**Your instructions**
List every email address that appears in the To field of the message about the btrfs zoned compressed writes patch.

All of lore.kernel.org
 help / color / mirror / Atom feed
From: Damien Le Moal <Damien.LeMoal@wdc.com>
To: Qu Wenruo <quwenruo.btrfs@gmx.com>,
	Johannes Thumshirn <Johannes.Thumshirn@wdc.com>,
	David Sterba <dsterba@suse.com>,
	"linux-btrfs@vger.kernel.org" <linux-btrfs@vger.kernel.org>
Subject: Re: [PATCH v2 2/3] btrfs: zoned: fix compressed writes
Date: Thu, 10 Jun 2021 07:36:59 +0000	[thread overview]
Message-ID: <DM6PR04MB70813C91EEB7952FC3EF917EE7359@DM6PR04MB7081.namprd04.prod.outlook.com> (raw)
In-Reply-To: 9464ea87-6d50-9015-a6f5-c7b3d61458ca@gmx.com

On 2021/06/10 16:28, Qu Wenruo wrote:
> 
> 
> On 2021/5/18 下午11:40, Johannes Thumshirn wrote:
>> When multiple processes write data to the same block group on a compressed
>> zoned filesystem, the underlying device could report I/O errors and data
>> corruption is possible.

**Material provided**
Computed values

VHf₂NbC₄ (C2/m), (010) surface, 4.7 Å thick layer by optB88-vdW -> calculated energy gap 0.00 eV
Ge2As2Te5 (P-3m1), Bi substituting for As, 1 in 8 by rev-vdW-DF2 -> substitution energy -0.36 eV
YbPdPb (P6̄2m), zirconium replacing ytterbium (Zr_Yb), 1 out of 9 by PET-OMat-S (machine-learned potential) -> substitution energy 0.97 eV
LiNbO3-type ZnGeO3 (R3c), Fe substituting for Ge, 1 in 8 by r2SCAN+rVV10 -> total spin moment ms of the cell 4 Bohr magnetons, largest on-site spin moment 3.443 Bohr magnetons
Sc₄CNO₂ (I4/mmm) by PBEsol -> cell volume per atom 11.2 Å3/atom
LaPtRhGe₂ (P4/nmm), (100) surface, 8.5 Å thick layer by BEEF-vdW -> work function Φ 4.20 eV
CaMgF₄, (001) slab, around 8 Å in thickness, indices relative to the ordered structure's axes, outermost F exchanged for H by HSE06 -> calculated energy gap 5.61 eV
V₂Ti₂O₇ (C2/m), niobium replacing titanium (Nb_Ti), 1 out of 6 by PBEsol -> density of electronic states g(E) within roughly 0.4 eV on either side of the Fermi level 0.488 states/eV per atom, spin polarization P close to the Fermi level 85.42 %, total spin moment ms of the cell 13 Bohr magnetons, largest on-site spin moment 1.630 Bohr magnetons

**Reply to the exercise**
The To field holds these four email addresses:
- quwenruo.btrfs@gmx.com
- Johannes.Thumshirn@wdc.com
- dsterba@suse.com
- linux-btrfs@vger.kernel.org